The Irish and UK governments expressed their concern at a travel advisory being issued to US travellers, confidential documents show.

The railway line to Belfast at Connolly Station, Dublin. File photo from 2002.
The railway line to Belfast at Connolly Station, Dublin. File photo from 2002.
Image: PA Archive/PA Images

IRELAND AND THE UK had expressed their opposition to the US issuing a travel advisory following several bomb threats on the Dublin-Belfast line in 1989, arguing that it would represent a “propaganda victory” for the IRA.

An Irish government briefing document sent to the Department of Foreign Affairs said that the British Embassy had been informed that the US State Department would be issuing a travel advisory note about IRA bombs on the Dublin-Belfast railway line. 

The documents were released to the National Archives under the 30-year rule.

Dated 18 August, it says that “our Minister” (presumably Minister for Foreign Affairs Gerry Collins) had called the Irish ambassador to the US Margaret Heckler to express concern about the advisory note. 

A British embassy official was quoted in the document as saying that “the British view was that issuing the advisory would be ‘a pity’ but it must be for the US to make their own judgement on these matters”.

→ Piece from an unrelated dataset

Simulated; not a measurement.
{"material": "amorphous Ti₀.₈Hf₀.₂O₂ on monolayer MoS₂", "family": "amorphous insulators on monolayer channels", "design": {"channel": "MoS2", "host": "Ti", "guest": "Hf", "share": 0.2, "nitrogen": 0}, "what": "one cell of amorphous Ti₀.₈Hf₀.₂O₂", "formula": "Hf7Ti28O70", "method": "Quenched from the melt with the learned potential PET-MAD, which also gave the vibrations, and relaxed with its cell in r²SCAN (our DFT code). The gap with vibrations is from one snapshot, so its difference from the gap at rest is noisy. A gap is at Γ. It passes over one filled level for every 20 anions, and up to as many empty ones that are spread over fewer than ten atoms. The optical permittivity is from r²SCAN in VASP.", "check_against_measurements": {"summary": "This method failed its check, against 20 barriers for holes by photoemission on MoS₂ and WS₂ of one or more layers. A change of insulator was 1.31 eV off (root mean square), where 0.5 was allowed and predicting no change gives 1.28. The values were 1.0 eV off, and the worst, one each of TiO₂ and ZnO, 2.5 eV. Three changes of channel on silica were 0.95 eV off, against 0.57. Six conduction edges by internal photoemission were from 0.4 eV too low to 1.4 eV too high. These figures are from before hydrogen was tethered to the anions in the melt. The channel's gap, which the barrier for electrons subtracts, is unchecked, as are the density, the permittivity and the bonds.", "properties": {}}, "caveats": ["By our own rule, a cell is partly crystallised if its cations' strongest Bragg peak is over half a perfect crystal's. Glassy ones have 0.15 to 0.4 of it, and some lie between.", "The hybrid's gaps of these glasses can miss those of real films by about 2 eV either way. Silica's is 9.9 eV against a measured 8.9 (Afanas'ev and Stesmans, 2000)."], "quench_ps": 14.7, "partly_crystallised": false, "gap_ev": {"r2scan": 3.282, "hse06": 4.472, "dielectric_dependent_pbe0": 4.861, "dielectric_dependent_pbe0_with_vibrations": 4.808}, "cations": {"Hf": {"anions_around": 6.286, "median_bond_angstrom": 2.102}, "Ti": {"anions_around": 5.321, "median_bond_angstrom": 1.923}}, "largest_force_left_ev_angstrom": 0.051, "structure_from_learned_potential": {"lattice_angstrom": [[11.186, 0.0, 0.0], [0.0, 11.186, 0.0], [0.0, 0.0, 11.186]], "sites_fractional": [["O", 0.4217, 0.1185, 0.5443], ["Ti", 0.4838, 0.6032, 0.3035], ["Ti", 0.9408, 0.9616, 0.8334], ["O", 0.7238, 0.457, 0.7987], ["Hf", 0.3336, 0.4686, 0.5641], ["O", 0.8005, 0.4501, 0.2583], ["O", 0.1549, 0.0789, 0.5281], ["Hf", 0.7242, 0.7942, 0.6637], ["O", 0.623, 0.1187, 0.6748], ["O", 0.5677, 0.9191, 0.9045], ["Ti", 0.7327, 0.1494, 0.5612], ["O", 0.8129, 0.5049, 0.9979], ["O", 0.177, 0.3095, 0.8997], ["Ti", 0.5409, 0.2223, 0.0745], ["O", 0.3107, 0.1891, 0.7449], ["O", 0.3332, 0.0153, 0.3276], ["O", 0.8541, 0.2534, 0.0606], ["O", 0.4227, 0.0901, 0.0763], ["O", 0.7804, 0.9421, 0.7433], ["Ti", 0.0805, 0.5187, 0.1793], ["O", 0.3997, 0.7395, 0.8421], ["O", 0.0991, 0.8277, 0.4882], ["Ti", 0.5263, 0.7739, 0.9391], ["O", 0.778, 0.2138, 0.8295], ["O", 0.6413, 0.3591, 0.0237], ["O", 0.2129, 0.7138, 0.9919], ["O", 0.0905, 0.5548, 0.8806], ["Ti", 0.8234, 0.0603, 0.1013], ["O", 0.6342, 0.6502, 0.0113], ["O", 0.6489, 0.2302, 0.4522], ["O", 0.0033, 0.6333, 0.0903], ["Ti", 0.072, 0.6978, 0.3823], ["Ti", 0.4561, 0.2047, 0.6846], ["Ti", 0.6462, 0.129, 0.3224], ["O", 0.5558, 0.2332, 0.2303], ["O", 0.2314, 0.914, 0.1498], ["O", 0.9493, 0.9728, 0.4037], ["O", 0.908, 0.1166, 0.6069], ["Ti", 0.7535, 0.6144, 0.8706], ["O", 0.6555, 0.628, 0.2745], ["Ti", 0.819, 0.8961, 0.3647], ["O", 0.5045, 0.1693, 0.8615], ["O", 0.1644, 0.7318, 0.7557], ["O", 0.4355, 0.8284, 0.094], ["O", 0.5156, 0.4699, 0.1818], ["O", 0.0185, 0.3637, 0.1466], ["Ti", 0.7778, 0.3499, 0.9287], ["Hf", 0.0312, 0.2367, 0.0021], ["O", 0.2507, 0.4919, 0.7328], ["O", 0.8934, 0.507, 0.5137], ["Ti", 0.3746, 0.4642, 0.0862], ["Ti", 0.306, 0.032, 0.4824], ["O", 0.9546, 0.3487, 0.8648], ["O", 0.3144, 0.8768, 0.5559], ["Ti", 0.1496, 0.9899, 0.0301], ["Ti", 0.7681, 0.4822, 0.6293], ["O", 0.2236, 0.4633, 0.1443], ["Ti", 0.2796, 0.6335, 0.8459], ["O", 0.1998, 0.3803, 0.4867], ["O", 0.8814, 0.7184, 0.8926], ["Ti", 0.4445, 0.7782, 0.5349], ["Ti", 0.0317, 0.6997, 0.9471], ["O", 0.0329, 0.355, 0.6549], ["O", 0.9696, 0.3006, 0.383], ["O", 0.1843, 0.1543, 0.0562], ["Ti", 0.2797, 0.7543, 0.1309], ["Ti", 0.0221, 0.9955, 0.5492], ["O", 0.3695, 0.5352, 0.9452], ["O", 0.4685, 0.7522, 0.3794], ["Hf", 0.6631, 0.0613, 0.8555], ["O", 0.8153, 0.9895, 0.9508], ["O", 0.1397, 0.6122, 0.5201], ["Ti", 0.1148, 0.4177, 0.7974], ["Hf", 0.6794, 0.5165, 0.1247], ["O", 0.997, 0.1176, 0.841], ["Hf", 0.3194, 0.1707, 0.9233], ["Ti", 0.8847, 0.3112, 0.2412], ["Ti", 0.9176, 0.2421, 0.7233], ["O", 0.7598, 0.7725, 0.4819], ["O", 0.811, 0.633, 0.6979], ["O", 0.0396, 0.5237, 0.3381], ["O", 0.5633, 0.8422, 0.6142], ["Ti", 0.0424, 0.4101, 0.4784], ["O", 0.3748, 0.6285, 0.1825], ["O", 0.6635, 0.1162, 0.0372], ["Ti", 0.4215, 0.9758, 0.1886], ["O", 0.915, 0.7303, 0.336], ["O", 0.4214, 0.5111, 0.4143], ["O", 0.2546, 0.0009, 0.9132], ["O", 0.3544, 0.6567, 0.6034], ["Hf", 0.7885, 0.6068, 0.3969], ["O", 0.0068, 0.912, 0.6896], ["O", 0.6684, 0.5418, 0.5222], ["O", 0.7985, 0.9353, 0.2081], ["O", 0.7261, 0.019, 0.4473], ["O", 0.7941, 0.1683, 0.2546], ["O", 0.9878, 0.0717, 0.0869], ["O", 0.6371, 0.7182, 0.8071], ["Ti", 0.1954, 0.7445, 0.6028], ["O", 0.3966, 0.3094, 0.0315], ["O", 0.5612, 0.9967, 0.2638], ["O", 0.1658, 0.701, 0.2526], ["O", 0.0394, 0.8799, 0.9444], ["O", 0.4523, 0.3584, 0.6332], ["O", 0.7973, 0.309, 0.6244]]}, "structure_after_r2scan": {"lattice_angstrom": [[11.511, 0.078, 0.036], [0.078, 10.996, -0.122], [0.036, -0.122, 10.988]], "sites_fractional": [["O", 0.4158, 0.0895, 0.5545], ["Ti", 0.4828, 0.6186, 0.3092], ["Ti", 0.9362, 0.9507, 0.8272], ["O", 0.7371, 0.4598, 0.8011], ["Hf", 0.3384, 0.4623, 0.5859], ["O", 0.8036, 0.4549, 0.2619], ["O", 0.1554, 0.0825, 0.5276], ["Hf", 0.7106, 0.7826, 0.658], ["O", 0.622, 0.1081, 0.6732], ["O", 0.5865, 0.9146, 0.9241], ["Ti", 0.729, 0.1486, 0.5616], ["O", 0.8137, 0.5058, 0.0063], ["O", 0.1682, 0.3057, 0.9035], ["Ti", 0.5403, 0.2217, 0.0696], ["O", 0.3123, 0.1916, 0.7506], ["O", 0.329, 0.0043, 0.3316], ["O", 0.8559, 0.2543, 0.0626], ["O", 0.4198, 0.0954, 0.0827], ["O", 0.7773, 0.9287, 0.7359], ["Ti", 0.0921, 0.5217, 0.1731], ["O", 0.4039, 0.7773, 0.8462], ["O", 0.1012, 0.8526, 0.4583], ["Ti", 0.5325, 0.7716, 0.9458], ["O", 0.7764, 0.2093, 0.8264], ["O", 0.6425, 0.3609, 0.0206], ["O", 0.2139, 0.7014, 0.9872], ["O", 0.0412, 0.5502, 0.8397], ["Ti", 0.8257, 0.066, 0.0999], ["O", 0.644, 0.6567, 0.023], ["O", 0.64, 0.2302, 0.4564], ["O", 0.0156, 0.6204, 0.0727], ["Ti", 0.0707, 0.7057, 0.3784], ["Ti", 0.4547, 0.1895, 0.689], ["Ti", 0.6456, 0.1338, 0.3191], ["O", 0.5597, 0.2426, 0.2275], ["O", 0.2271, 0.9113, 0.1455], ["O", 0.9428, 0.9861, 0.3881], ["O", 0.9017, 0.1034, 0.6049], ["Ti", 0.7634, 0.622, 0.88], ["O", 0.6517, 0.6301, 0.286], ["Ti", 0.8196, 0.8986, 0.358], ["O", 0.5042, 0.1579, 0.8636], ["O", 0.1653, 0.7287, 0.7742], ["O", 0.4333, 0.8235, 0.0994], ["O", 0.5136, 0.4801, 0.1825], ["O", 0.0221, 0.3629, 0.1484], ["Ti", 0.7797, 0.3512, 0.9298], ["Hf", 0.0312, 0.2364, 0.0052], ["O", 0.2478, 0.4755, 0.7467], ["O", 0.9001, 0.5087, 0.513], ["Ti", 0.3816, 0.478, 0.0775], ["Ti", 0.299, 0.0109, 0.4891], ["O", 0.9515, 0.3369, 0.8644], ["O", 0.2991, 0.8518, 0.567], ["Ti", 0.1487, 0.9871, 0.0251], ["Ti", 0.7813, 0.4832, 0.6316], ["O", 0.2267, 0.4661, 0.115], ["Ti", 0.3098, 0.6534, 0.8283], ["O", 0.2033, 0.3997, 0.4918], ["O", 0.883, 0.7299, 0.9009], ["Ti", 0.4269, 0.7408, 0.5374], ["Ti", 0.0401, 0.6927, 0.9264], ["O", 0.0311, 0.3426, 0.6494], ["O", 0.9778, 0.2975, 0.3814], ["O", 0.1812, 0.1522, 0.0617], ["Ti", 0.2765, 0.7516, 0.127], ["Ti", 0.0224, 0.0018, 0.5316], ["O", 0.4013, 0.5636, 0.9418], ["O", 0.4557, 0.7704, 0.3727], ["Hf", 0.6662, 0.0576, 0.8538], ["O", 0.8212, 0.9926, 0.9443], ["O", 0.1216, 0.644, 0.5346], ["Ti", 0.1085, 0.4101, 0.7895], ["Hf", 0.6772, 0.5171, 0.1303], ["O", 0.9937, 0.1058, 0.8301], ["Hf", 0.3144, 0.1731, 0.931], ["Ti", 0.8892, 0.3138, 0.2426], ["Ti", 0.9159, 0.2342, 0.7233], ["O", 0.7605, 0.7777, 0.4781], ["O", 0.8168, 0.64, 0.7013], ["O", 0.0504, 0.5247, 0.3401], ["O", 0.546, 0.8074, 0.6058], ["Ti", 0.0465, 0.4125, 0.4757], ["O", 0.3643, 0.6263, 0.1969], ["O", 0.6673, 0.1191, 0.0377], ["Ti", 0.4223, 0.9736, 0.193], ["O", 0.9162, 0.7307, 0.3338], ["O", 0.4285, 0.5607, 0.4535], ["O", 0.254, 0.0004, 0.9094], ["O", 0.3654, 0.6353, 0.6589], ["Hf", 0.7922, 0.6074, 0.3966], ["O", 0.0217, 0.8936, 0.6692], ["O", 0.6804, 0.5465, 0.5298], ["O", 0.7918, 0.9379, 0.2016], ["O", 0.7259, 0.021, 0.4414], ["O", 0.7937, 0.1759, 0.257], ["O", 0.9863, 0.0704, 0.0863], ["O", 0.6357, 0.7081, 0.8113], ["Ti", 0.1505, 0.7825, 0.6197], ["O", 0.4034, 0.3187, 0.0222], ["O", 0.5572, 0.0024, 0.265], ["O", 0.1586, 0.6957, 0.2417], ["O", 0.0422, 0.8809, 0.9313], ["O", 0.4567, 0.3435, 0.6321], ["O", 0.8005, 0.3053, 0.6192]]}, "run_times": ["r²SCAN and HSE06 on the channel in our DFT code, 2 runs (3 to 12 atoms): 8 to 30 s each on 16 vCPUs (AMD EPYC, Intel Xeon).", "melt, quench and vibrations of the glass with PET-MAD, 6 runs (105 atoms): 1,801 to 2,863 s each on 4 vCPUs (AMD EPYC).", "r²SCAN relaxation of the glass in our DFT code, 6 runs (105 atoms): 238 to 705 s each on 16 vCPUs (AMD EPYC, Intel Xeon).", "levels of the glass in our DFT code, once with HSE06 and twice with dielectric-dependent PBE0, 6 runs (105 atoms): 349 to 1,155 s each on 16 vCPUs (AMD EPYC, Intel Xeon).", "melt and quench of the film with PET-MAD, 16 runs (132 atoms): 1,575 to 3,360 s each on 4 vCPUs (AMD EPYC).", "relaxation of the sheet on the film with PET-MAD and D3, 16 runs (168 atoms): 433 to 799 s each on 4 vCPUs (AMD EPYC).", "r²SCAN+rVV10 relaxation of the stack in our DFT code, 16 runs (168 atoms): 80 to 182 s each on 16 vCPUs (AMD EPYC, Intel Xeon)."]}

Further on in the confidential document, it said that the US had decided to issue a travel advisory note to its citizens on 22 August, even though “the Irish and British sides had argued against” one, and asked that the Minister be informed “at lunch in Iveagh House today”. 

In a separate document sent from Washington and marked as “confidential”, it says that the US “recognise the validity of the Minister’s concerns”.

“However, the US believe that an announcement to travellers is necessary and in this context refer to the Pan Am 103 incident. The US understand that the incidents on the Dublin-Belfast rail line are not aimed at Americans.

The US have taken into account the concerns about affording a propaganda victory to terrorists.

The wording of the advisory was:

Travellers to Northern Ireland should be aware that frequent bomb threats and small explosions by the Provisional Irish Republican Army have interrupted rail service, especially on the Belfast-Dublin line.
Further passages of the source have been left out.